Selected text:
=== Begin Enclosure ===

When I saw him, his rosy cheeks were pale as the white sheet he lay in, his body traversing between life and death. I desperately wished to hold his hand, to take his agony and discomfort away, and protect him from the incoming storm but I was timid to do so due to being surrounded by our relatives. I would’ve reached out had I known the inevitable, I would’ve done a million things differently. I wept and wailed for hours on end, till I had no sense of my surroundings. Late at night, I returned home but could not, would not sleep. The sound of our car pulling in gave me hope, but then I heard a voice saying, “I could not save him”.


Words are letters strung together, but they hold immense impact. My world started crumbling in front of me. I screamed and begged and pleaded, but God was unwilling to bargain. The storm raged on and for the first time, I felt it within me, so dreadful, so horrifying. He had promised me, I thought to myself. He had promised that we would celebrate my birthday together. His promise was an unfulfilled one. I wandered the house in search of him and called out his name, but the only shadow I could see through the light of the lamp was mine. Our daughter was of the tender age of 3, too young to be cognizant of demise. She pointed to the sky one night and told me that she believed her father to be one of the many twinkling diamonds.


The years that followed my husband’s death were unspeakable and torturous. My relatives had turned my sorrow into their pleasure by taking undue advantage of my situation. Lust from men in the household, exploitation due to being a single mother, and the mental torture of being a widow often led to feeling defeated and subdued. I was, fortunately, earning as a teacher back then, so I was financially able to provide for and protect my daughter, but not enough to find a new place to live in. At times, I confided in my friends about the prospect of running away, but they reminded me that it was laughable to think that I would be safe outside, considering that I wasn’t at my own house. The storm kept worsening over time.


Relatives often taunted and ridiculed me, but I had to be resilient, for myself and my daughter. On a rare occasion, I stood my ground and declared that my husband’s property was my right as much as his, that they could not tell me what to do with it. That silenced them, but not for long. My daughter was equally courageous and tough-minded. She was mature for her age but that never desensitized her. Her heart belonged to her mother, she stroked my hair whenever I cried and reassured me, sat late at night at the dining table when everyone else boycotted me and defended me in whichever way she could. The flair and brilliance she portrayed in various situations created feelings of resentment and bitterness from others. They, in turn, neglected her and didn’t treat her like the other children in the house.


I could feel the storm subside with each day I spent with her. She became my hope, my pillar of strength, and my pride. Over the years, I saw my little girl grow into an accomplished woman.

=== End Enclosure ===

What you will do:
In the widow's story above, how did the narrator earn a living in the years after her husband's death?

Excerpted records:
=== Begin Enclosure ===

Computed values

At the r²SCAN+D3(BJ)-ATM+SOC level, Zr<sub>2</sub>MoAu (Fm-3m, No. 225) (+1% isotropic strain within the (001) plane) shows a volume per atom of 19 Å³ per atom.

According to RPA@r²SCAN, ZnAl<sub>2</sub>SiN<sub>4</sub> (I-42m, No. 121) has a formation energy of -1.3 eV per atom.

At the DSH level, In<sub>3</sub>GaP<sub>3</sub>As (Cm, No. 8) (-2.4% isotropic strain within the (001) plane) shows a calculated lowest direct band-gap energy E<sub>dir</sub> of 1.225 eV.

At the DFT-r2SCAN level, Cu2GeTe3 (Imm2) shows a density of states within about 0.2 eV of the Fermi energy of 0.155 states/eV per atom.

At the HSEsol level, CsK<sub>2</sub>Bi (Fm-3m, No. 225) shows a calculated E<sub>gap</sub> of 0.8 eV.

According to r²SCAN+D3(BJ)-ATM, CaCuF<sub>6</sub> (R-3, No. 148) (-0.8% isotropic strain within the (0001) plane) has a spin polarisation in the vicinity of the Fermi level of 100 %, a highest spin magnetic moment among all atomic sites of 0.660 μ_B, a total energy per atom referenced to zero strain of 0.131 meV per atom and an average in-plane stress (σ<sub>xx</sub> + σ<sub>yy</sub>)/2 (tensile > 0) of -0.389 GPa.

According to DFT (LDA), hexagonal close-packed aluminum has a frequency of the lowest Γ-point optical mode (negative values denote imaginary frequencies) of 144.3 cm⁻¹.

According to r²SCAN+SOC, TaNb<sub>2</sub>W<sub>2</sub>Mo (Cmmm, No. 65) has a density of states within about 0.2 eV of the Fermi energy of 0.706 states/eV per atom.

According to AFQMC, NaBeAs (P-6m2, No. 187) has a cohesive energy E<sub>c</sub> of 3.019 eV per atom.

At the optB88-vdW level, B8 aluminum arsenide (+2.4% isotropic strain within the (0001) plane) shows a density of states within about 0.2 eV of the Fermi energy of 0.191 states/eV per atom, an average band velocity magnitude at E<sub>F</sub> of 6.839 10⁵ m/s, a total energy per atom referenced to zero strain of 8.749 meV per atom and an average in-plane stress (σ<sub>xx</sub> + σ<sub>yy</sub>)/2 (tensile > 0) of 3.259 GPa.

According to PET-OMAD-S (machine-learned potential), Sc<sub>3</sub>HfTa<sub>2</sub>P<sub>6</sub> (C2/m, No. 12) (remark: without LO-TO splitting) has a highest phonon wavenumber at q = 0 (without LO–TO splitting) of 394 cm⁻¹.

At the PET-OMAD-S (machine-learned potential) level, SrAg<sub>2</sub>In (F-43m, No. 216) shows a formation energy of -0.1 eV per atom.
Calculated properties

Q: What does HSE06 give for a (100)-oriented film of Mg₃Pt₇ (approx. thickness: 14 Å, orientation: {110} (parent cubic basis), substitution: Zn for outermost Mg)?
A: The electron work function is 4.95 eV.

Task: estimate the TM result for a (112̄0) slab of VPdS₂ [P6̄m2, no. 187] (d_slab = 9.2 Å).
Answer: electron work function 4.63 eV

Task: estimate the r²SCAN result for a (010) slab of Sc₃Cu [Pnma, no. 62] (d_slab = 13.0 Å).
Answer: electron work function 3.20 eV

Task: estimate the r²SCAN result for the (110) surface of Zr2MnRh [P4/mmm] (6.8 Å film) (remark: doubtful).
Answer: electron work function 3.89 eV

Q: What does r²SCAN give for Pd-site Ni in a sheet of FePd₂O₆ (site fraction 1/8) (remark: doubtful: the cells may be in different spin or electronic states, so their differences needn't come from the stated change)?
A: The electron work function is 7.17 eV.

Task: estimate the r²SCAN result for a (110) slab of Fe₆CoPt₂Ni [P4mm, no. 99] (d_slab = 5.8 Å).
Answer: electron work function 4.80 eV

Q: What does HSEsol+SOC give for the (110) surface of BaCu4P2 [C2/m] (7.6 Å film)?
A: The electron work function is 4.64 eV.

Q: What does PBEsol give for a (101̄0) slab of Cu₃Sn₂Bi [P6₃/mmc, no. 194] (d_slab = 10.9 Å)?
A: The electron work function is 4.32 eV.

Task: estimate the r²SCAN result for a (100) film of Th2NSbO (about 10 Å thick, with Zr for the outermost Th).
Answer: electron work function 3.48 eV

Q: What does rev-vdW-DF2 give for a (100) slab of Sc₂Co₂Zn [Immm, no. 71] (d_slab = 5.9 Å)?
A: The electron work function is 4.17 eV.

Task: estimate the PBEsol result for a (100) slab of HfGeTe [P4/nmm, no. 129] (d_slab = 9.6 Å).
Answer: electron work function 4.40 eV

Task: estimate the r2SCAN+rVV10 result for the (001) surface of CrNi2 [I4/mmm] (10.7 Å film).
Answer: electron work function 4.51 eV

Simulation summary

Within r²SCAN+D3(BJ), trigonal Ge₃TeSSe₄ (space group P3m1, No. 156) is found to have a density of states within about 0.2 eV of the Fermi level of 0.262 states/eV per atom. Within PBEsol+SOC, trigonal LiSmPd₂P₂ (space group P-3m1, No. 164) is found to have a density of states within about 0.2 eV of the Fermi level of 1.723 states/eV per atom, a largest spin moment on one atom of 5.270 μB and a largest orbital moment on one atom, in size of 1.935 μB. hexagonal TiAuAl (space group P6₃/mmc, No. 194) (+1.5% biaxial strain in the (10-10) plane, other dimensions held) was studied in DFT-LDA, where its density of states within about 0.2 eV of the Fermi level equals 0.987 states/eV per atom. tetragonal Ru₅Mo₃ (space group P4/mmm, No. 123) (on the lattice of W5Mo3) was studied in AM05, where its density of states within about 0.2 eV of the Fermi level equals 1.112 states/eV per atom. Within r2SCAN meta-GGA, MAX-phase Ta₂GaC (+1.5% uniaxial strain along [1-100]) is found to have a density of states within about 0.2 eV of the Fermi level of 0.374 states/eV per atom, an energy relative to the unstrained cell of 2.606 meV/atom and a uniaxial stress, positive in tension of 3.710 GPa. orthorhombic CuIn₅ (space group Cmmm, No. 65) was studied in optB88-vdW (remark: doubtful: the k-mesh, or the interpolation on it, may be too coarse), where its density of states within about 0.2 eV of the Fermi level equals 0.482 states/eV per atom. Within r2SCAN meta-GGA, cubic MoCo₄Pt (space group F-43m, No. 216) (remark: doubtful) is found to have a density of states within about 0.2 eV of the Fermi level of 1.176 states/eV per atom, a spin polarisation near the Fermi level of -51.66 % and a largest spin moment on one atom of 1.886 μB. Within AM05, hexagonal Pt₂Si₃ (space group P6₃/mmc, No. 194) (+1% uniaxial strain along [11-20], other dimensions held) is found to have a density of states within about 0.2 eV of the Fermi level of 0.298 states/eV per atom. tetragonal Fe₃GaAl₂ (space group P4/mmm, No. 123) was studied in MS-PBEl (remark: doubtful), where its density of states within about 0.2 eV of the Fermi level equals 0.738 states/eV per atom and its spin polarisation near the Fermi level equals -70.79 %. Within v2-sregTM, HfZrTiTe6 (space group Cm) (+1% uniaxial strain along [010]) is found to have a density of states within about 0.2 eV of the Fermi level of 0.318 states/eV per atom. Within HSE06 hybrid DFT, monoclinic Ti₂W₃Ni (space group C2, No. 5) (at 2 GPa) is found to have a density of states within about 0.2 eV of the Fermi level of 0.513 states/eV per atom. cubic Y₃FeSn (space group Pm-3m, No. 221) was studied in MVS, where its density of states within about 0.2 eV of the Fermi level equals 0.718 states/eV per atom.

=== End Enclosure ===

Response to this exercise:
She worked as a teacher.